Help for package mfaces

Title:

Fast Covariance Estimation for Multivariate Sparse Functional Data

Version:

0.1-4

Date:

2022-07-18

Author:

Cai Li [aut,cre] and Luo Xiao [aut]

Maintainer:

Cai Li <cai.li.stats@gmail.com>

Description:

Multivariate functional principal component analysis via fast covariance estimation for multivariate sparse functional data or longitudinal data proposed by Li, Xiao, and Luo (2020) <doi:10.1002/sta4.245>.

Depends:

R (≥ 2.1.4)

Imports:

stats, splines, Matrix, matrixcalc, mgcv, face

License:

GPL-3

LazyLoad:

yes

Repository:

CRAN

RoxygenNote:

7.1.1

NeedsCompilation:

Packaged:

2022-07-18 17:44:11 UTC; cli9

Date/Publication:

2022-07-19 07:40:02 UTC

mfaces

Description

Fast Covariance Estimation for Multivariate Sparse Functional Data

Details

Package:	mfaces
Type:	Package
Version:	0.1-4
Date:	2022-07-18
License:	GPL-3

Author(s)

What is required: According to the mfaces help page, under which license is the package released?

Data section:
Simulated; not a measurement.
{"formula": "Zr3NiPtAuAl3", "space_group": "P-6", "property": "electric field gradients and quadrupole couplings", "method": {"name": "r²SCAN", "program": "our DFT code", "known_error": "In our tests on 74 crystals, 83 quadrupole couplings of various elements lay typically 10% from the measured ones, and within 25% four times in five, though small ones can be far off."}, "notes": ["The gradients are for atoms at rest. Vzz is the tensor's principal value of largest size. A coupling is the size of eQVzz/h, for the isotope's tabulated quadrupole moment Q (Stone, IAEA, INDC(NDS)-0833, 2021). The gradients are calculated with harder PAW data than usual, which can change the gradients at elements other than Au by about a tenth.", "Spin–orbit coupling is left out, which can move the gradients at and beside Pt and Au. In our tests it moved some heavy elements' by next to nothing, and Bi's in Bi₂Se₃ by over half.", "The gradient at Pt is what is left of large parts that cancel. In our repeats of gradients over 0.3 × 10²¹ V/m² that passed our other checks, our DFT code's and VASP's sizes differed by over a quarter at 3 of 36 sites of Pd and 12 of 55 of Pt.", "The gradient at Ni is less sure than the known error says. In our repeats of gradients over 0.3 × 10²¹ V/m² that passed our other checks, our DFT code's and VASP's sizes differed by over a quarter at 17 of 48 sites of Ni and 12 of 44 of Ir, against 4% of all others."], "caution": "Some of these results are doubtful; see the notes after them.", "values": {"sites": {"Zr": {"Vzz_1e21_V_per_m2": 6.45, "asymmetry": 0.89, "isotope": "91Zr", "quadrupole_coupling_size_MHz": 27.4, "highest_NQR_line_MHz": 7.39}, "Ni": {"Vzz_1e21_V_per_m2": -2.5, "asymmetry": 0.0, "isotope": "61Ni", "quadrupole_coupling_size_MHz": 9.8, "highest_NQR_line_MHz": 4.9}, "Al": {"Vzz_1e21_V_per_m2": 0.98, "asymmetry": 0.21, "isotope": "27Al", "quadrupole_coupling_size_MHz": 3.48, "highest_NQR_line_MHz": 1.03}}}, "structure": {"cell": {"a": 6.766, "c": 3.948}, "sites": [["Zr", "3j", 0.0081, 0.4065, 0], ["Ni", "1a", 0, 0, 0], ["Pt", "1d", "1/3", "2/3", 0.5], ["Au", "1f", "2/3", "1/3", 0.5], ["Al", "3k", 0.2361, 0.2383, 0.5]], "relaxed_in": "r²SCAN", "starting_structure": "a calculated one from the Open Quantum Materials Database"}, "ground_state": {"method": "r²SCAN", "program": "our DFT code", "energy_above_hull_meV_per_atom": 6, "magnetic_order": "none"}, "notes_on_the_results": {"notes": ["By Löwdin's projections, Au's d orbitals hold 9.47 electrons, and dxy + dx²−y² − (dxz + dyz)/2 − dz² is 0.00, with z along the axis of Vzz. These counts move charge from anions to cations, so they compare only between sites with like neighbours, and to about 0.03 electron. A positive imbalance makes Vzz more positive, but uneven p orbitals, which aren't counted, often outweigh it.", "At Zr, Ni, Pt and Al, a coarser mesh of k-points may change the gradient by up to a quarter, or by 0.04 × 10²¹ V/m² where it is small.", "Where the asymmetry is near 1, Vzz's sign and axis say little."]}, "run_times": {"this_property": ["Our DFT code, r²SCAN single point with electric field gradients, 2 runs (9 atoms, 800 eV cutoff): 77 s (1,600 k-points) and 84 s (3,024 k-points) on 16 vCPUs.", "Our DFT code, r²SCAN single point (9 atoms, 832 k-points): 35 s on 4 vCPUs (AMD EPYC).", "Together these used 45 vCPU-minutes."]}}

Response to this exercise: GPL-3